Let's take point of departure in eXist-db's Shakespeare app. Say you have index entries there. You do not want hits in the index terms - this the index configuration takes care of - but you also do not want them output to the KWIC display - this you have to code yourself.

If you look in app.xql, you will see there is a function named app:filter called from app:show-hits. This you can use to remove parts of the output to the KWIC display, based on the name of the parent of the text node that is output.

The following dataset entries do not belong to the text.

At the r2SCAN level, CdPo (Pnnm) shows a formation energy of -0.3 eV per atom.
At the spin-polarised G₀W₀@HSE06 (with PBEsol+U's spin-orbit coupling added) level, CuFe(BO$_3$)$_2$ (R-3, rhombohedral) (start: HSE06) shows a QP band gap E$_g$ (G0W0/HSE06, with SOC) of 2.57 eV, a splitting between majority- and minority-spin CBMs (HSE06-based G0W0, SOC included) of 1.72 eV and a HSE06+G0W0+SOC energy of the lowest empty d level relative to the conduction band minimum of 0.00 eV.
According to r2SCAN+rVV10, CuAuSe (P21) (no spin) has an average volume per atom of 20 Å3/atom.
At the r2SCAN level, Mn2Ir (P4/mmm) shows a largest atom-resolved magnetic moment of 3.91 μ_B, a J$_s$ of 0.00 T, a magnitude of the spin polarisation P at the Fermi energy of 0.00 % and a magnetic energy difference ΔE = E$_{other}$ − E$_{FM}$ (lowest-energy other order) of -273 meV per magnetic atom.
According to r2SCAN+rVV10, SrMo$_6$Se$_6$ (P-1, triclinic) has an average volume per atom of 23 Å3/atom.
According to r2SCAN, BaNi$_2$Fe$_2$N$_4$ (Pm, monoclinic) has a largest atom-resolved magnetic moment of 3.24 μ_B, a J$_s$ of 0.32 T, a magnitude of the spin polarisation P at the Fermi energy of 24 % and a magnetic energy difference ΔE = E$_{other}$ − E$_{FM}$ (lowest-energy other order) of -119 meV per magnetic atom.
At the r2SCAN level, BaTa$_3$Zn$_5$ (P6/mmm, hexagonal) shows a formation energy of -0.1 eV per atom.
According to B3LYP, Ca$_8$Ti$_7$SiO$_{24}$ (P-1, triclinic) has a density ρ of 4.00 g/cm3 and a decomposition energy (negative if stable) of 50 meV per atom.
According to r2SCAN, ZnScN (P4/nmm, tetragonal) has a formation energy of -1.3 eV per atom.
According to r2SCAN, TiGa3Si2 (P6322) has an average volume per atom of 15 Å3/atom.
According to r2SCAN+rVV10, Ta$_2$SiO$_7$ (C2, monoclinic) has a theoretical direct gap E$_g$^dir of 3.91 eV.
According to r2SCAN, ThFe2GeSi (I4mm) has a density ρ of 8.66 g/cm3, an E$_{coh}$ of 5.25 eV per atom and an electronic density of states at the Fermi level N(E$_F$) of 0.426 per eV per atom.
According to r2SCAN+U, by a search for non-collinear orders, LaCu$_3$AlTc$_3$O$_{12}$ (P2$_1$/m, monoclinic) has a M$_{tot}$ (noncollinear) of 1.79 μB per formula unit.
According to r2SCAN+rVV10, SO (R-3) has a theoretical electronic band gap of 1.7 eV.
According to r2SCAN, Mg$_2$SiO$_4$ (Cmc2$_1$, orthorhombic) has a density ρ of 3.85 g/cm3, a decomposition energy (negative if stable) of 208 meV per atom and an E$_{coh}$ of 5.65 eV per atom. Experimentally, Mg2SiO4 (forsterite, Pnma) has a density of 3.22 g/cm³ (specific gravity).
According to r2SCAN, SrCeBiAuO$_6$ (P2/m, monoclinic) has a density ρ of 8.17 g/cm3 and an E$_{coh}$ of 4.97 eV per atom.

First-principles data

## Mg14ZrAl (space group Amm2)
r2SCAN meta-GGA results
σ_abs/V for a small spherical nanoparticle in water at λ = 400–700 nm: 9.7 μm²/μm³
σ_abs/V for a small spherical nanoparticle in water at λ = 700–1350 nm: 2.4 μm²/μm³

## CuAg5Au2 (space group Pbam)
r2SCAN meta-GGA results
σ_abs/V for a small spherical nanoparticle in water at λ = 400–700 nm: 41 μm²/μm³
σ_abs/V for a small spherical nanoparticle in water at λ = 700–1350 nm: 0.64 μm²/μm³

## La3Au4Si4 (space group Immm)
r2SCAN meta-GGA results
σ_abs/V for a small spherical nanoparticle in water at λ = 400–700 nm: 16 μm²/μm³
σ_abs/V for a small spherical nanoparticle in water at λ = 700–1350 nm: 6.8 μm²/μm³

## HoAgSn (space group P63mc)
r2SCAN meta-GGA results
σ_abs/V for a small spherical nanoparticle in water at λ = 400–700 nm: 13 μm²/μm³
σ_abs/V for a small spherical nanoparticle in water at λ = 700–1350 nm: 2.7 μm²/μm³

## Ba2Mg2Al15 (space group R-3m)
r2SCAN meta-GGA results
σ_abs/V for a small spherical nanoparticle in water at λ = 400–700 nm: 7.7 μm²/μm³
σ_abs/V for a small spherical nanoparticle in water at λ = 700–1350 nm: 2.2 μm²/μm³

## PtZn2 (space group Immm)
r2SCAN meta-GGA results
σ_abs/V for a small spherical nanoparticle in water at λ = 400–700 nm: 22 μm²/μm³
σ_abs/V for a small spherical nanoparticle in water at λ = 700–1350 nm: 5.4 μm²/μm³

## La2Ir2Cu (space group Immm)
r2SCAN meta-GGA results
σ_abs/V for a small spherical nanoparticle in water at λ = 400–700 nm: 12 μm²/μm³
σ_abs/V for a small spherical nanoparticle in water at λ = 700–1350 nm: 5.8 μm²/μm³

## Bi6O8F (space group R-3)
r2SCAN meta-GGA results
σ_abs/V for a small spherical nanoparticle in water at λ = 400–700 nm: 3.4 μm²/μm³
σ_abs/V for a small spherical nanoparticle in water at λ = 700–1350 nm: 12 μm²/μm³

## NbV2Al4 (space group I4/mmm)
r2SCAN meta-GGA results
σ_abs/V for a small spherical nanoparticle in water at λ = 400–700 nm: 11 μm²/μm³
σ_abs/V for a small spherical nanoparticle in water at λ = 700–1350 nm: 4.0 μm²/μm³

## Zr2Mn3Ni (space group R-3m)
r2SCAN meta-GGA results
σ_abs/V for a small spherical nanoparticle in water at λ = 400–700 nm: 14 μm²/μm³
σ_abs/V for a small spherical nanoparticle in water at λ = 700–1350 nm: 4.4 μm²/μm³

## Ca3Ni6GaB2 (space group R-3m)
r2SCAN meta-GGA results
σ_abs/V for a small spherical nanoparticle in water at λ = 400–700 nm: 24 μm²/μm³
σ_abs/V for a small spherical nanoparticle in water at λ = 700–1350 nm: 5.9 μm²/μm³

## La8P3Se4S (space group R-3m)
r2SCAN+rVV10 results
σ_abs/V for a small spherical nanoparticle in water at λ = 400–700 nm: 9.8 μm²/μm³
σ_abs/V for a small spherical nanoparticle in water at λ = 700–1350 nm: 28 μm²/μm³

Calculated properties

Crystal; Symmetry; Method; Remark; Formation enthalpy [eV atom⁻¹]; measured
SrMgTl2; Fm-3m; HSE; -; -0.30; -
HfPt2S3Se3; P3m1; HSE06+D3(BJ); -; -0.84; -
W3Ni2; C2/m; HSE; -; 0.15; -
ordered Cs2CdSn0.5Si0.5; #38; DFT-LDA; doubtful: it includes the strain energy of another functional's geometry; -0.12; -
lithium metathiogermanate; #44; HSE; -; -0.98; -
wakefieldite (yttrium vanadate); -; GAM; -; -2.66; -
ordered TaGe0.75Sn0.25; #160; HSE; -; 0.21; -
ordered Ba2CuAs0.5P0.5; #10; r²SCAN; -; -0.61; -
ordered In0.75Ga0.25N; #215; DFT-LDA; doubtful: it includes the strain energy of another functional's geometry; -0.27; -
ordered Sc2Se1.5S0.5Te; #5; r²SCAN; -; -1.82; -
ZrPd3; Pm-3m; RPA@r²SCAN; -; -0.84; ZrPd3 (P63/mmc): formation enthalpy = -338 kJ/mol
CsK2P; Fm-3m; BEEF-vdW; -; -0.17; -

1. LaPdO3 (Pnma): r2SCAN+rVV10 elongation of the equilibrium shape 1.11, flatness of the equilibrium shape 1.02, share of the equilibrium shape on its main form of face 49 %, mean surface energy of the equilibrium shape 1.22 J/m², formation energy of a 5 nm particle -2.080 eV per atom, sphericity of the equilibrium shape 0.91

DFT results

| Formula | Symmetry | Theory | Lattice parameter a [angstrom] | Unit cell dimension c [angstrom] | experimental value |
|---|---|---|---|---|---|
| platinum telluride PtTe | R-3m | DFT (PBEsol) | 3.957 | 19.91 | a = 3.958, c = 19.819 Å (295 K, powder X-ray diffraction) |
| W2PtCuAl8 intermetallic | P4/mmm | r2SCAN meta-GGA | 6.184 | 5.623 | - |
DFT results

We ran MACE-MPA-0 (machine-learned potential) on CaTaO3 in Pm-3m (on the lattice of SrTaO3) and found that its longitudinal speed of sound in a polycrystal is 5.888 km/s, its transverse speed of sound in a polycrystal is 2.776 km/s and its elastic Debye temperature is 391.7 K.
When InGa2SbAs2 in P3m1, no. 156 is calculated with PBE, the lowest optical phonon at the zone centre (negative if imaginary) is 39.27 cm⁻¹.
When ZrV3O8 in C2/m (-1% uniaxial strain along [010]) is calculated with PET-OMat-S (machine-learned potential), the volume is 10.9 Å³ per atom.
When W2Mn3Si in P63/mmc (spins alternating (0001) planes) is calculated with AM05, the density of states within about 0.4 eV of the Fermi level is 1.143 states/eV per atom, the largest spin moment on one atom is 1.241 μB and the energy relative to the ferromagnetic start is 8.26 meV per Mn atom.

Simulation summary

Crystal, Functional, Remark, Result
a-Si0.68Al0.32O0.754N0.724, r²SCAN+rVV10, a learned potential made the glass, harmonic cV at 500 K 0.976 J/(g K); harmonic cV at 600 K 1.04 J/(g K)
amorphous 67.9ZnO–19Ga2O3–13.1HfO2 (mol%), r²SCAN+rVV10, a learned potential made the glass, material density 6.126 g/cm³; Young's modulus of elasticity 107.054 GPa; mean cation coordination number 4.612; mean nearest-neighbour bond distance 1.978 Å; per-atom formation energy -2.024 eV per atom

Simulation summary

formula, symmetry, system, method, mean atomic volume [Å³ per atom]
O3S3Sc4, P2/m, P = 12 GPa, GGA-PBEsol, 14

Calculations on Te on As's site at the As core of the 90° Shockley partial in GaAs (F-43m) (Burgers vector 1/6⟨112⟩, line along ⟨110⟩, glide plane (111), core structure: glide set, with the double-period reconstruction, one defect per 16.0 Å of line) with HSE06 on r2SCAN geometries (remark: the same calculation in r2SCAN missed its lab check in Si; includes the potential of a charged line, which depends on the cell) yield a binding energy to the dislocation (positive = attractive) for a mid-gap Fermi level, charge state -1 at the core and +1 in the bulk of 0.21 eV and a binding energy to the dislocation in charge state +1 (positive = attractive) of -0.06 eV.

This will give what you want:

declare %private function app:filter($node as node(), $mode as xs:string) as xs:string? {
    let $ignored-elements := doc('/db/system/config/db/apps/shakespeare/collection.xconf')//*:ignore/@qname/string()
    let $ignored-elements := 
        for $ignored-element in $ignored-elements
        let $ignored-element := substring-after($ignored-element, ':')
        return $ignored-element
    return
        if (local-name($node/parent::*) = ('speaker', 'stage', 'head', $ignored-elements)) 
        then ()
        else 
            if ($mode eq 'before') 
            then concat($node, ' ')
            else concat(' ', $node)
};

You can of course hard-code the elements to ignore, as in ('speaker', 'stage', 'head', 'sic', 'term', 'note') ('index' is not needed here since you must always use 'term'), but I wanted to show that you do not have to. However, if you do not hard-code the elements to ignore, you should certainly move the assignment of $ignored-elements out of the function, for instance to a variable declared in the query prolog, so the database (collection.xconf) does not get called for every text node you encounter: this really is stupid, but I have put in all in one function for the sake of simplicity.

PS: namespace prefixes can be anything you choose, but the standard namespace prefix for the http://www.tei-c.org/ns/1.0 namespace is "tei", and changing it to "teins" can only lead to confusion.